Work task 1: Decide whether each statement agrees with the forum post about a Perl regular expression, answering yes or no and quoting the words that settle it: (a) The post says ".+?" is supposed to be greedy. (b) The comment above the regular expression says it is meant to capture balanced "{}" groups. (c) The author of the post is unaware of any module for this purpose.
Work task 2: According to the comments inside the regular expression in the forum post about a Perl regular expression, what does "(?R)" do?

Passage:

#####

It's almost like the .+? is somehow gobbling up the first {, but it's supposed to be non-greedy so I don't understand why it would.

What is causing it to act this way?

Script:

use strict;
use warnings;

my $text = << "END";
int max(int x, int y)
{
    if (x > y)
    {
        return x;
    }
    else
    {
        return y;
    }
}
END

# Regular expression to capture balanced "{}" groups
my $regex = qr/
    \{              # Match opening brace
        (?:         # Start non-capturing group
            [^{}]++ #     Match non-brace characters without backtracking
            |       #     or
            (?R)    #     Recursively match the entire expression
        )*          # Match 0 or more times
    \}              # Match closing brace
/x;

# is ".+?" gobbling up the first "{"?
# What would cause it to do this?
if ($text =~ m/int\s.+?($regex)/s){
    print $1;
}

Output:

{
        return x;
    }

Expected Output:

{
    if (x > y)
    {
        return x;
    }
    else
    {
        return y;
    }
}

I know that there is a Text::Balanced module for this purpose, but I am attempting to do this by hand in order to learn more about regular expressions.

#####

Source data:
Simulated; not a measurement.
{"formula": "K2AgAs3Se6", "space_group": "P2_1/c", "property": "point defect", "of": {"defect": "interstitial Se"}, "method": {"name": "r²SCAN+rVV10 supercell at one k-point, searched from several starting structures in PBEsol, corrected for its size, and set against HSE06's band edges", "program": "VASP 6.6.1, with our DFT code for the band edges and the permittivity, and pydefect 0.10.1 for the correction"}, "notes": ["Charges from +2 to −2 were calculated, in a supercell of 96 atoms whose images lie 14.7 Å apart. There, at one mean-value k-point, away from Γ, VASP relaxed 16 defect structures with PBEsol, and then, with r²SCAN+rVV10, the best at each charge that the defect held. A relaxation stops, often at its first step in the second functional, once it is predicted to gain under 4 meV more in the first or 8 meV in the second, and that gain is counted. One that runs out of steps may have up to 50 meV left. The size correction (after Kumagai and Oba) uses a static permittivity of 8.9 to 11.8 by axis.", "The remaining notes are on the crystal's structure and ground state.", "r²SCAN+rVV10 puts Cu's and Ag's filled d levels too high, so such a compound's gap is typically 0.6 to 1.1 eV too narrow, and can close."], "caution": "Some of these results are doubtful; see the notes after them.", "values": {"host_band_gap_eV": 2.14, "stable_charges": [2, 1, 0, -2], "further_charges_may_be_stable": true, "transition_levels": [{"charges": "+2/+1", "above_valence_band_eV": 0.33, "below_conduction_band_eV": 1.8}, {"charges": "+1/0", "above_valence_band_eV": 0.45, "below_conduction_band_eV": 1.69}, {"charges": "0/-2", "above_valence_band_eV": 1.45, "below_conduction_band_eV": 0.69}], "formation_energy_with_fermi_level_at_valence_band_top_eV": {"+2": 0.23, "+1": 0.57, "0": 1.02, "-1": 2.47, "-2": 3.92}, "formation_energy_with_fermi_level_in_mid_gap_eV": 1.02, "growth_for_these_energies": {"favours_the_defect": "most", "chemical_potentials_from_elements_at_0_K_eV": {"Se": 0.0}, "in_equilibrium_with": ["elemental Se"]}, "opposite_growth": {"chemical_potentials_from_elements_at_0_K_eV": {"Se": -0.33}, "in_equilibrium_with": ["elemental As", "solid KAsSe₂ from the Materials Project", "solid KAg₃Se₂ from the Materials Project"], "adds_to_formation_energy_eV": 0.33}, "unpaired_electrons": {"+2": 0, "+1": 1, "0": 0, "-2": 0}, "capture_of_a_carrier": {"charge_before": -2, "captures": "hole", "zero_phonon_line_eV": 1.45, "relaxation_energy_eV": 0.47, "mean_phonon_energy_meV": 13, "huang_rhys_factor": 35.3, "classical_barrier_to_nonradiative_capture_eV": 0.52, "emission_peak_if_radiative_eV": 0.98, "emission_width_at_300_K_eV": 0.37}}, "structure": {"cell": {"a": 12.598, "b": 7.504, "c": 17.93, "beta": 127.96}, "sites": [["K", "4e", 0.0846, 0.1175, 0.2399], ["K", "4e", 0.2813, 0.6331, 0.6133], ["Ag", "4e", 0.0266, 0.0097, 0.4269], ["As", "4e", 0.2816, 0.0919, 0.6575], ["As", "4e", 0.3341, 0.558, 0.3699], ["As", "4e", 0.3863, 0.169, 0.5066], ["Se", "4e", 0.0889, 0.2234, 0.056], ["Se", "4e", 0.1527, 0.6924, 0.229], ["Se", "4e", 0.2158, 0.0943, 0.9196], ["Se", "4e", 0.2522, 0.5844, 0.959], ["Se", "4e", 0.3839, 0.2098, 0.8142], ["Se", "4e", 0.4582, 0.2426, 0.6644]], "relaxed_in": "r²SCAN+rVV10", "starting_structure": "a measured one from the Crystallography Open Database"}, "ground_state": {"method": "r²SCAN+rVV10", "program": "our DFT code", "energy_above_hull_meV_per_atom": 0, "magnetic_order": "none"}, "notes_on_the_results": {"notes": ["Aligned by the mean electrostatic potential, HSE06's valence-band top lies 0.30 eV below r²SCAN+rVV10's, and its conduction-band bottom 0.27 eV above r²SCAN+rVV10's, whose gap is 1.57 eV with the supercell's settings. Unless it is said below, a deep level stays put while those edges move, so its depth changes by that edge's shift.", "The level (0/−2) takes more than one electron at once, but there the charge −1 lies 0.00 eV higher, so near that a negative U isn't shown.", "At a charge of −2, it has 3 As at 2.40 to 2.92 Å and 1 K at 3.25 Å. At a charge of 0, it has 1 Se at 2.33 Å and 1 Ag at 2.66 Å, and one Se atom has moved 0.9 Å away from it. At a charge of +1, with one unpaired electron and 55% of the atoms' spin on three Se and one Ag, it has 1 Se at 2.28 Å and 1 Ag at 2.64 Å, and one Se atom has moved 0.9 Å away from it. At a charge of +2, it has 2 Se at 2.34 to 2.45 Å, and one K atom has moved 1.0 Å away from it.", "At a charge of −2 the defect can capture a hole from the valence-band top, which frees 1.45 eV. The atoms then move, by 11.2 amu^½ Å in mass-weighted distance, and give 0.47 eV to phonons, so the emission peaks at 0.98 eV. Of that relaxation, 0.05 eV is the correction for the cell's size, mostly for the ions' polarisation beyond it. The motion and its forces are only those within the cell. By the forces that set off that motion, the phonons' mean energy is 13 meV, and so the Huang–Rhys factor is 35. That makes the band 0.18 eV wide at half its height in the cold, and 0.37 eV at 300 K. The two states' parabolas cross 0.52 eV up, which is the classical barrier to capture without light. Any error in HSE06's gap passes into these energies. This capture is at the level (−1/−2), 1.45 eV above the valence-band top and 0.69 eV below the conduction-band bottom. That isn't among the levels above, since the state at a charge of −1 misses being stable by 0.00 eV where it comes nearest. In that state, with one unpaired electron and 55% of the atoms' spin on two Se, it has 2 As at 2.53 to 2.90 Å, 1 Se at 2.63 Å and 2 K at 3.18 to 3.53 Å. Stiff modes rule the phonons' mean energy, so the Huang–Rhys factor is a lower bound. In our tests in GaN, this method's emission peaks were 0.15 to 0.9 eV too low.", "With the Fermi level less than 0.18 eV below the conduction-band bottom its energy is below zero, so it would form until it had pushed the Fermi level back.", "The charge +1 is stable by only 0.06 eV, which is within this method's error, so it may not be stable at all. Each charge's spin was chosen at a k-point that splits degenerate levels, and in PBEsol unless another came close there, so a higher one may be the true one. Only its likeliest places were calculated, so a lower one may have been missed. Only the nearest neighbours are listed, so longer bonds may be left out."], "on_the_method": {"known_error": "This sort of defect wasn't checked systematically, but donors' levels deeper than 0.1 eV were 0.4 eV from measured ones on average, and anion vacancies' 0.6 eV; formation energies were 0.5 eV off for Schottky and Frenkel pairs, nearly all in halides, and a like calculation of neutral oxygen vacancies was 0.8 eV off."}}, "run_times": {"this_property": ["Our DFT code, r²SCAN single point, 2 runs (48 atoms): 25 s (12 k-points) and 40 s (32 k-points) on 16 vCPUs (Intel Xeon).", "Our DFT code, r²SCAN single point with band energies, 4 runs (48 atoms): from 31 s (18 k-points, bands at 4 k-points) to 2.2 min (12 k-points, bands at 55 k-points) on 16 vCPUs, summing to 5.6 min.", "Our DFT code, HSE06 single point with band energies (48 atoms, 4 k-points, bands at 3 k-points): 1.8 h on 32 vCPUs (Intel Xeon).", "Our DFT code, r²SCAN DFPT Γ-point phonons, permittivity and Born charges with their ground state (48 atoms, 12 k-points, further k-points of its own for the field's response): 22 min on 16 vCPUs (Intel Xeon).", "pydefect, finite-size charge corrections, 24 runs: 2 to 6 s each on 4 vCPUs (AMD EPYC), summing to 66 s.", "Its runs, timed or not, include those on the perfect crystal, and any on an element, but not those behind its hull of competing phases."]}}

#####

Exercise response 1:
(a) No: "it's supposed to be non-greedy"
(b) Yes: "Regular expression to capture balanced "{}" groups"
(c) No: "I know that there is a Text::Balanced module for this purpose"

Exercise response 2: Recursively match the entire expression.